Character data and the SQLDA have the exact same rules as character data in regular Embedded SQL statements. For details of character string processing in SQL, see Pascal Variables and Data Types in this chapter.
Pointer Usage with Pascal Variables
In order to fill an element of the sqlvar array, you must set the type information and assign a valid address to sqldata. The address must be that of a legal variable address. If the element is nullable, the corresponding sqlind component must point at a legally declared null indicator.
Because both the sqldata and sqlind components of the IISQLDA record are declared as integers, you must assign integer values to them. This requires the use of the built-in iaddress function (as shown in Appendices E and F), or other pointer and address operations. The Pascal compiler requires you to declare the target variables with the volatile attribute in order to use the iaddress and address functions.

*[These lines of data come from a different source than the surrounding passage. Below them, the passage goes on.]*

Relaxed structures: Bi2Se3

Biaxial strain was applied to Bi2Se3 in the (100) plane. Positive strain is tensile. The atoms and the rest of the lattice relaxed, so that the only stress is the imposed one.

Bi2Se3 (Pnma), -2% biaxial strain in the (100) plane, relaxed in PBE+D3(BJ) (VASP):
{"group": "Pnma", "cell": {"a": 11.9, "b": 4.038, "c": 11.202}, "sites": [["Bi", "4c", 0.0052, 0.25, 0.3279], ["Bi", "4c", 0.1639, 0.75, 0.038], ["Se", "4c", 0.0521, 0.25, 0.8663], ["Se", "4c", 0.1288, 0.75, 0.4481], ["Se", "4c", 0.2212, 0.25, 0.2053]]}

Bi2Se3 (Pnma), -1% biaxial strain in the (100) plane, relaxed in PBE+D3(BJ) (VASP):
{"group": "Pnma", "cell": {"a": 11.771, "b": 4.079, "c": 11.316}, "sites": [["Bi", "4c", 0.0038, 0.25, 0.3283], ["Bi", "4c", 0.1628, 0.75, 0.0382], ["Se", "4c", 0.0541, 0.25, 0.8663], ["Se", "4c", 0.1277, 0.75, 0.446], ["Se", "4c", 0.2208, 0.25, 0.2032]]}

Bi2Se3 (Pnma), +1% biaxial strain in the (100) plane, relaxed in PBE+D3(BJ) (VASP):
{"group": "Pnma", "cell": {"a": 11.552, "b": 4.161, "c": 11.545}, "sites": [["Bi", "4c", 0.002, 0.25, 0.329], ["Bi", "4c", 0.1609, 0.75, 0.038], ["Se", "4c", 0.0578, 0.25, 0.867], ["Se", "4c", 0.125, 0.75, 0.4426], ["Se", "4c", 0.2197, 0.25, 0.1987]]}

Bi2Se3 (Pnma), +2% biaxial strain in the (100) plane, relaxed in PBE+D3(BJ) (VASP):
{"group": "Pnma", "cell": {"a": 11.451, "b": 4.203, "c": 11.659}, "sites": [["Bi", "4c", 0.0015, 0.25, 0.3291], ["Bi", "4c", 0.1602, 0.75, 0.0377], ["Se", "4c", 0.0595, 0.25, 0.8677], ["Se", "4c", 0.1234, 0.75, 0.4411], ["Se", "4c", 0.2191, 0.25, 0.1965]]}

Bi2Se3 (Pnma), +2% biaxial strain in the (100) plane, other dimensions held, relaxed in PBE+D3(BJ) (VASP):
{"group": "Pnma", "cell": {"a": 11.656, "b": 4.203, "c": 11.659}, "sites": [["Bi", "4c", 0.0064, 0.25, 0.3288], ["Bi", "4c", 0.1579, 0.75, 0.0382], ["Se", "4c", 0.0579, 0.25, 0.8673], ["Se", "4c", 0.1239, 0.75, 0.4429], ["Se", "4c", 0.2182, 0.25, 0.1962]]}
Relaxed structures: Zn4GeSiO8

In Zn4GeSiO8, every Zn atom was replaced by Mg, Cu or Cd. Each began in the structure of Zn4GeSiO8, and the atoms and the lattice relaxed within its symmetry.

Cd4GeSiO8 (I-4), held on the lattice of Zn4GeSiO8, relaxed in PBE:
{"group": "I-4", "cell": {"a": 7.169, "c": 6.626}, "sites": [["Cd", "8g", 0.1918, 0.2466, 0.8811], ["Ge", "2b", 0, 0, 0.5], ["O", "8g", 0.0334, 0.2973, 0.1426], ["O", "8g", 0.0362, 0.2195, 0.6121], ["Si", "2c", 0, 0.5, 0.25]]}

For example, the following fragment sets the type information of and points at a 4-byte integer variable, an 8-byte nullable floating-point variable, and an sqllen-specified character substring. This example demonstrates how a program can maintain a pool of available variables, such as large arrays of the few different typed variables, and a large string space. The next available spot is chosen from the pool, as in the following example:
| Assume sqlda has been declared, as well as
| the following VOLATILE numeric arrays and
| large array of characters: int4_store,
| float8_store, indicator_store, char_store

sqlda.sqlvar[1].sqltype     := IISQ_INT_TYPE;     { 4-byte integer }
sqlda.sqlvar[1].sqllen      := 4;
sqlda.sqlvar[1].sqldata     := iaddress(int4_store[current_int]);
sqlda.sqlvar[1].sqlind      := 0;
current_int := current_int + 1; { Update integer pool }

sqlda.sqlvar[2].sqltype     := -IISQ_FLT_TYPE;    { 8-byte nullable float }
sqlda.sqlvar[2].sqllen      := 8;
sqlda.sqlvar[2].sqldata     :=iaddress
                            := iaddress(indicator_store[current_ind]);
current_float               := current_float + 1; { Update float and }
current_ind := current_ind + 1; { indicator pool }

| SQLLEN has been assigned by DESCRIBE to be the length of a specific result
| column. This length is used to pick off a substring from a large string space.

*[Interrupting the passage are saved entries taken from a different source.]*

Relaxed structures: Ti9WGe6

One point defect at a time was put into Ti9WGe6: Ti vacancy (site 1 of 4); W-on-Ti antisite (site 4 of 4); Ge vacancy (site 4 of 4). The perfect cell has 32 atoms. Its lattice was held, and the atoms relaxed.

A neutral Ti vacancy (site 1 of 4) in Ti9WGe6 (Amm2), 32-atom cell, relaxed in PBE:
{"group": "Imm2", "cell": {"a": 10.37, "b": 12.916, "c": 7.675}, "sites": [["Ge", "2a", 0, 0, 0.6022], ["Ge", "2b", 0, 0.5, 0.1106], ["Ge", "4c", 0.2457, 0.5, 0.8865], ["Ge", "4d", 0, 0.1824, 0.1992], ["Ge", "4d", 0, 0.3038, 0.697], ["Ge", "8e", 0.2498, 0.196, 0.8049], ["Ti", "2b", 0, 0.5, 0.759], ["Ti", "4d", 0, 0.1199, 0.8748], ["Ti", "4d", 0, 0.3756, 0.377], ["Ti", "8e", 0.1234, 0.3307, 0.0052], ["Ti", "8e", 0.1264, 0.1656, 0.5019], ["Ti", "8e", 0.245, 0.3787, 0.6191], ["W", "4c", 0.2423, 0, 0.7383]]}

A neutral W-on-Ti antisite (site 4 of 4) in Ti9WGe6 (Amm2), 32-atom cell, relaxed in PBE:
32
Lattice="0 0 7.6755 5.1848 6.4582 -3.8377 -5.1848 6.4582 -3.8377" pbc="T T T"
Ge 0.009 10.38 -6.16
Ge -2.592 8.997 -5.346
Ge 2.592 8.967 -5.313
Ti -1.293 10.768 -3.836
Ti 1.299 10.754 -3.824
Ti -2.592 7.934 -2.964
Ti 2.592 8.048 -2.905
W -2.592 4.803 -2.841
Ge -0.009 3.922 -2.322
Ge -0.009 8.991 -2.327
Ti -5.145 6.452 -1.866
Ti -0.04 6.452 -1.866
Ge 2.592 6.46 -0.894
Ti 0.047 11.422 -0.881
Ge -2.592 6.469 -0.847
Ti -1.299 4.295 0.014
Ti 1.293 4.309 0.002
Ti -1.291 8.617 0
Ti 1.302 8.622 0.016
Ge -5.182 6.459 0.835
Ge -0.003 6.459 0.835
Ge 0.009 2.533 1.511
W -2.592 6.46 1.826
W 2.592 6.46 1.765
Ge 2.592 3.926 2.322
Ge -2.592 3.937 2.354
Ti 0.023 8.025 2.904
Ti -0.047 4.964 2.957
Ti 1.291 2.159 3.838
Ti -1.302 2.163 3.853
Ti 2.592 4.888 4.744
Ti -0.023 1.567 6.741

A neutral Ge vacancy (site 4 of 4) in Ti9WGe6 (Amm2), 32-atom cell, relaxed in PBE:
{"group": "Imm2", "cell": {"a": 10.37, "b": 12.916, "c": 7.675}, "sites": [["Ge", "2b", 0, 0.5, 0.1144], ["Ge", "4c", 0.249, 0.5, 0.8876], ["Ge", "4d", 0, 0.1913, 0.1923], ["Ge", "4d", 0, 0.303, 0.6975], ["Ge", "8e", 0.2481, 0.3043, 0.3057], ["Ti", "2a", 0, 0, 0.2831], ["Ti", "2b", 0, 0.5, 0.7594], ["Ti", "4d", 0, 0.1098, 0.8634], ["Ti", "4d", 0, 0.3773, 0.382], ["Ti", "8e", 0.1249, 0.1636, 0.5043], ["Ti", "8e", 0.125, 0.3318, 0.0018], ["Ti", "8e", 0.247, 0.3799, 0.6188], ["W", "4c", 0.2239, 0, 0.7327]]}
Relaxed structures: Zr2B

Superlattices of Zr2B and Hf2B were built with (11-20) interfaces. Each has n planes of Zr and then n of Hf, and n was varied. Each stands free: its atoms and lattice relaxed, so the two kinds of layer share one in-plane lattice. The two pure crystals are given unstrained, in the same structure.

Zr2B (R-3m), relaxed in r2SCAN (VASP):
{"group": "R-3m", "cell": {"a": 3.205, "c": 34.462}, "sites": [["B", "6c", 0, 0, 0.3335], ["Zr", "6c", 0, 0, 0.05], ["Zr", "6c", 0, 0, 0.2035]]}

Zr2B (R-3m), relaxed in PBEsol (VASP):
{"group": "R-3m", "cell": {"a": 3.17, "c": 34.107}, "sites": [["B", "6c", 0, 0, 0.3335], ["Zr", "6c", 0, 0, 0.0502], ["Zr", "6c", 0, 0, 0.2035]]}

HfZrB (P2/m), 1 + 1 superlattice, relaxed in PBEsol (VASP) (doubtful: the result may have an error that comes from the set-up or the analysis):
{"group": "P2/m", "cell": {"a": 5.465, "b": 3.153, "c": 11.375, "beta": 99.06}, "sites": [["B", "2m", 0.333, 0, 0.0006], ["B", "2n", 0.166, 0.5, 0.9994], ["Hf", "2m", 0.0485, 0, 0.1502], ["Hf", "2m", 0.2013, 0, 0.6093], ["Zr", "2n", 0.2954, 0.5, 0.3884], ["Zr", "2n", 0.4491, 0.5, 0.847]]}

HfZrB (P2/c), 2 + 2 superlattice, relaxed in PBEsol (VASP) (doubtful: the result may have an error that comes from the set-up or the analysis):
{"group": "P2/c", "cell": {"a": 11.373, "b": 6.312, "c": 5.463, "beta": 99.17}, "sites": [["B", "4g", 0.0006, 0.1254, 0.0838], ["B", "4g", 0.0007, 0.3754, 0.5833], ["Hf", "4g", 0.1507, 0.376, 0.2999], ["Hf", "4g", 0.3883, 0.3809, 0.0513], ["Zr", "4g", 0.1525, 0.126, 0.8008], ["Zr", "4g", 0.3911, 0.1302, 0.5417]]}

Hf2B (R-3m), relaxed in r2SCAN (VASP):
{"group": "R-3m", "cell": {"a": 3.162, "c": 33.513}, "sites": [["B", "6c", 0, 0, 0.3336], ["Hf", "6c", 0, 0, 0.0508], ["Hf", "6c", 0, 0, 0.2036]]}

Hf2B (R-3m), relaxed in PBEsol (VASP):
{"group": "R-3m", "cell": {"a": 3.139, "c": 33.304}, "sites": [["B", "6c", 0, 0, 0.3335], ["Hf", "6c", 0, 0, 0.0509], ["Hf", "6c", 0, 0, 0.2035]]}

needlen                     := sqlda.sqlvar[3].sqllen;
sqlda.sqlvar[3].sqltype     := IISQ_CHA_TYPE;
                            := iaddress(char_store[current_char]);
sqlda.sqlvar[3].sqlind      := 0;
current_char := current_char + needlen;         { Update char pool }
Of course, in the above example, verification of enough pool storage must be made before referencing each cell of the different arrays in order to prevent sqldata and sqlind from pointing at undefined storage. Appendices E and F demonstrate this method.
The IISQ_HDLR_TYPE is a host language type that is used for transmitting data to and from Ingres. Because it is not an Ingres data type, it will never be returned as a data type from the describe statement.
If you code your own SQLDA, and, in place of sqldata, you declare a variant record of pointers to a subset of different data types, you may find that you can use dynamic allocation routines and simple pointer assignments. For example, you can declare a type:
        Data_Pointer = record
                case Integer of
                IISQ_INT_TYPE: (int_ptr: ^Integer);
                IISQ_FLT_TYPE: (flt_ptr: ^Double);
                IISQ_CHA_TYPE: (str_ptr: ^Char);
and use this type instead of the sqldata component. If you confirm that the layout of the variant record of different pointers is the same as that of a 4-byte integer (sqldata), then you may use this method. This approach is not discussed further in this manual.